Currently, no government, nonprofit, or advocacy group possesses such an evidence-based estimate.

This is due in large part, said Carl Siebert, an associate professor, and lab director, to the lack of data collected by countries as well as the many different definitions for “missing child.”

“The definitions are as eclectic and heterogenous as the governments and cultures from which they are derived,” Siebert said. “Compounding the issue, we found during our initial work contradictory definitions of ‘missingness’ used within the same government or within government agencies in the same country.”

Further, Siebert added, when nations do collect data, they do not always make them readily available to the public.

Researchers at Boise State are collecting what they can – over two decades’ worth of homicide, unemployment, gross national product, human trafficking, homelessness, government structure, and other data from over 100 nations compiled by organizations like the United Nations and the World Bank.

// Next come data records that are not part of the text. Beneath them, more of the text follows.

{"formula": "orthorhombic Ti2VSi3", "sg": "Amm2", "case": "biaxially strained by +0.5% in the (010) plane", "xc": "DFT-r2SCAN", "mean atomic volume [Å3/atom]": 14.0}
{"formula": "monoclinic ordered AlSb0.6As0.4", "sg": "C2", "xc": "DFT (LDA)", "mean atomic volume [Å3/atom]": 25.8}
{"formula": "tetragonal Ag4Mg5Al", "sg": "P4/mmm", "xc": "DFT-PBEsol", "mean atomic volume [Å3/atom]": 18.0}
{"formula": "rhombohedral NaCa3Ta4N8", "sg": "R-3m", "case": "uniaxial [11-20] strain of -1.5%", "xc": "DFT-r2SCAN", "mean atomic volume [Å3/atom]": 11.9}
{"formula": "WSn2S6", "sg": "C2/m", "case": "+2% uniaxial strain along [010]", "xc": "r2SCAN+rVV10", "mean atomic volume [Å3/atom]": 22.6}
{"formula": "Ta5Al", "sg": "Cmmm", "case": "+0.75% uniaxial strain along [010]", "xc": "EAM (force field)", "remark": "doubtful: it relaxed to a cell whose proportions differ from the given one's by over 8%", "mean atomic volume [Å3/atom]": 18.2}
{"formula": "trigonal MgPb5Se2Te4", "sg": "P3m1", "xc": "DFT-r2SCAN", "mean atomic volume [Å3/atom]": 38.9}
{"formula": "orthorhombic MgY2O4", "sg": "Cmce", "xc": "DFT-PBEsol", "mean atomic volume [Å3/atom]": 12.1}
Simulation summary

(111)-oriented silicon with H termination (1 H per surface Si), reaction Si-H* + InMe3 → Si-InMe2* + CH4 (ligand exchange on a hydrogen-ended surface), cell area 1.15 nm² | HSE06-D3(BJ)//r2SCAN+rVV10 with a CCSD(T) cluster correction (remark: not checked against measurements) | Ea (from the adsorbed state): 1.38 eV | relative energy of the TS (separated reactants = 0): 0.86 eV | backward activation energy from the adsorbed product complex: 2.32 eV | overall ΔE‡ including the desorption step (greatest rise from any state to any that follows it): 1.38 eV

At the vdW-DF3-opt1 level, ZrCuAl [P6₃/mmc] (fixed TiCuAl cell) shows a calculated band gap of 0.00 eV.
According to HSE06, TbOs2Si2 [I4/mmm] has a calculated band gap of 0.00 eV.
At the HSE06 level, MgCd3SeTe3 [R3m] shows a calculated band gap of 1.65 eV.
At the LDA level, LaPd₂Si [R3̄m] shows a calculated band gap of 0.00 eV.
According to GW (G0W0@HSE06), LaScTa₂O₈ [C2] (biaxially strained by -1% in the (100) plane) has a calculated band gap of 5.95 eV.
According to PBEsol, NiLi7 [Fm-3m] (on the lattice of NiAg7) has a calculated band gap of 0.00 eV.
At the HSE06 level, Sr₂AsI [R3̄m] shows a calculated band gap of 2.19 eV.
At the HSE06 level, Ti₂NbAl₃ [P3̄m1] shows a calculated band gap of 0.00 eV.
According to HSE06, Mg3ZnO4 [P3m1] (-2% uniaxial strain along [0001]) has a calculated band gap of 3.80 eV.
According to HSE06, RbK₂InCl₄ [P2/m] (biaxially strained by +1.5% in the (001) plane) has a calculated band gap of 4.31 eV.
According to HSE06, Zn₈SeTe₇ [P3m1] (biaxially strained by -1% in the (101̄0) plane) has a calculated band gap of 1.63 eV.
At the HSE06 level, V₆Pd₂CuAu [Amm2] (ε_[001] = -2%, uniaxial) shows a calculated band gap of 0.00 eV.
At the HSE06 level, KTlAg₄Nb₂S₈ [Pm] shows a calculated band gap of 2.71 eV.
At the sX-LDA level, ZrAu [P4/nmm] shows a calculated band gap of 0.00 eV.
At the HSE06 level, BaCu₂HfS₄ [I222] (ε_[100] = -2.4%, uniaxial) shows a calculated band gap of 2.41 eV.
According to r2SCAN, Cs₂MgI₂Br₂ [I4/mmm] has a calculated band gap of 3.79 eV.
According to HSE06, zincblende MgSe [F4̄3m] (biaxially strained by +0.75% in the (111) plane) has a calculated band gap of 3.54 eV. Experimentally, unstrained MgSe (zinc blende, F-43m) has a band gap of 4.05 eV (300 K).
At the HSE06 level, ScBiOS₂ [Ima2] shows a calculated band gap of 1.84 eV.
At the M08-SO level, NaLiCdTiO₄ [I4̄] (biaxially strained by -1.5% in the (001) plane) shows a calculated band gap of 6.90 eV.
At the WC level, InAl₃P₃As [P3m1] shows a calculated band gap of 1.33 eV.
At the HSE06 level, In₃Al₂P₃As₂ [R3m] (under 3 GPa pressure) shows a calculated band gap of 1.58 eV.
According to r2SCAN, 8H-SiC [P63mc] (+3% uniaxial strain along [1-100]) has a calculated band gap of 1.93 eV. When unstrained SiC (8H, P63mc) is measured, the band gap is 2.86 eV (indirect, exciton gap).
According to WC, Cs₂SrCd₂S₄ [C2/m] has a calculated band gap of 1.91 eV.
According to HSE12s+SOC, Ga₃BP₃As [Amm2] (fixed Ga₃BP₃Sb cell) has a calculated band gap of 1.50 eV.
At the HSE06+D3(BJ) level, 1T-HfSe2 [P-3m1] (at 1 GPa) shows a calculated band gap of 0.62 eV. Experiment gives HfSe2 (CdI2 type, P-3m1) at ambient pressure a band gap of 1.13 eV (indirect, optical absorption).
At the r2SCAN level, α-Ti [P63/mmc] (-1.2% biaxial strain in the (10-10) plane) shows a calculated band gap of 0.00 eV. As measured, unstrained Ti (P63/mmc) has a band gap of 0 eV (a metal, no gap).
According to r2SCAN, Mg₂SeTe [P4̄m2] has a calculated band gap of 2.53 eV.
At the PBE0 level, Na₂BiOF₅ [I4mm] shows a calculated band gap of 4.58 eV.
At the HSE06 level, RbAuS2 [Pmmm] (on the lattice of KAuS2) shows a calculated band gap of 1.31 eV.
At the r2SCAN level, cubic antiperovskite Mg₃NP shows a calculated band gap of 2.20 eV.
According to PBEsol+DMFT, Rh2PtNiAl4 [R-3m] has a calculated band gap of 0.00 eV.
At the SCAN level, AlBN₂ [R3m] (under 5 GPa pressure) shows a calculated band gap of 3.49 eV.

formula	space group	method	density [g/cm³]	energy above competing phases [meV/atom]	cohesive energy [eV/atom]	states at Fermi level [per eV per atom]
TiMoPt2	Pmma, no. 51	DFT (r2SCAN)	14.53	51	6.11	0.53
First-principles data

Compound  Symmetry  Functional  Theoretical minimum direct energy gap [eV]
cadmium hexafluorozirconate  P$\bar{3}$1c  mBJ  7.937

First-principles data

Task: estimate the rVV10 result for a nanosheet of LaTlI in P$\bar{3}$m1 (1 ML).
Answer: ionization potential 4.21 eV

Task: estimate the mTASK result for a nanosheet of SnPtS$_2$Se$_2$ in C2/m (N = 2 layers).
Answer: ionization potential 5.88 eV

Task: estimate the hybrid DFT (HSE06) result for Ba$_4$As$_2$O(100) in I4mm (10.1 Å slab).
Answer: ionization potential 2.25 eV

Q: What does HISS+SOC give for YMoN$_3$(001) in C2/c (5.8 Å slab)?
A: The ionization potential is 6.27 eV.

Q: What does DFT (PBEsol) give for a (100) film of K2NaScF6 (about 12 Å thick, with Br for the outermost F)?
A: The ionization potential is 7.24 eV.

Q: What does rVV10 give for a nanosheet of In$_2$Sb$_4$Se$_4$Te$_5$ in Cm (1 ML) (remark: doubtful)?
A: The ionization potential is 5.33 eV.

Task: estimate the rev-vdW-DF2 result for the (11-20) surface of WMo2AlN4 in P3m1 (5.9 Å film).
Answer: ionization potential 4.23 eV

Q: What does DFT-LDA give for YAgSSe(0001) in R$\bar{3}$m (10.9 Å slab)?
A: The ionization potential is 6.46 eV.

Graduate assistant Steven Deare is reviewing natural and political events and conflicts from 1950 to the present to add to the data collection.

Once researchers have identified all available data sources, they will determine which data are usable, then start statistical testing and building their estimation model.

Siebert said he hopes this project, which is on track to be complete before the end of 2022, will raise global awareness of the issue.

“It is extremely tragic that children go missing, for whatever reason or cause. Recognizing that these tragic events don’t always get the attention they deserve is heartbreaking,” Siebert said.

As a researcher, he said he also relished the opportunity to “figure out a design, a research strategy, that will answer an unknown.”

“Coming up with a doable design and then building a model that has not yet been done was way too exciting to pass up,” he said.

The Boise State connection

More than a decade ago, when Siebert was at Rutgers University, director of a research office and statistical consultant for the School of Social Work, he partnered with Felicity Sackville Northcott, director of the International Centre for Missing and Exploited Children. She was working at that time with International Social Service, a global child protection and social service network. Siebert and Northcott collaborated on a federally funded project to aid children in foster care. Siebert helped design research strategies and model data.

When the centre embarked on the missing children project, Northcott again reached out to Siebert for help.

“Dr. Siebert’s expertise in quantitative research methods and statistical analysis was instrumental to the data collection and analysis for the project,” Northcott said, “but it was his compassion and deep commitment to the child protection aspects of the project that made him an indispensable member of our team.”

The research team

In addition to Siebert and Deare, the team includes:

The Program Evaluation and Research Lab: Meagan Haynes and Harrisen Hagens, research associates, and Paula Youmans, research assistant.

Center for School and Community Partnerships: Lindsey Turner, professor and director, and Abbey Erquiaga, associate director.

College of Education and the Department of Curriculum, Instruction and Foundational Studies: Peter Boedeker, assistant professor.

The team includes two students, Emily Hawley an undergraduate in the College of Education and Olivia Spaccasi, a graduate student in public policy at American University School of Public Affairs and an intern at the International Centre for Missing and Exploited Children.

  • The International Centre for Missing and Exploited Children, founded in 1999, is a leading authority on child abduction and exploitation. The non-governmental organization operates in more than 120 countries providing resources to governments, law enforcement, and non-governmental organizations to protect children.
  • The Program Evaluation and Research Lab, or PEARL, at Boise State, founded in 2015, is part of the Center for School and Community Partnerships, housed in the College of Education. The lab’s mission is to offer research methods, data analysis, and evaluation expertise to those in need, partnering on studies and proposals, and conducting evaluations for local, state, and regional public/private organizations and institutions.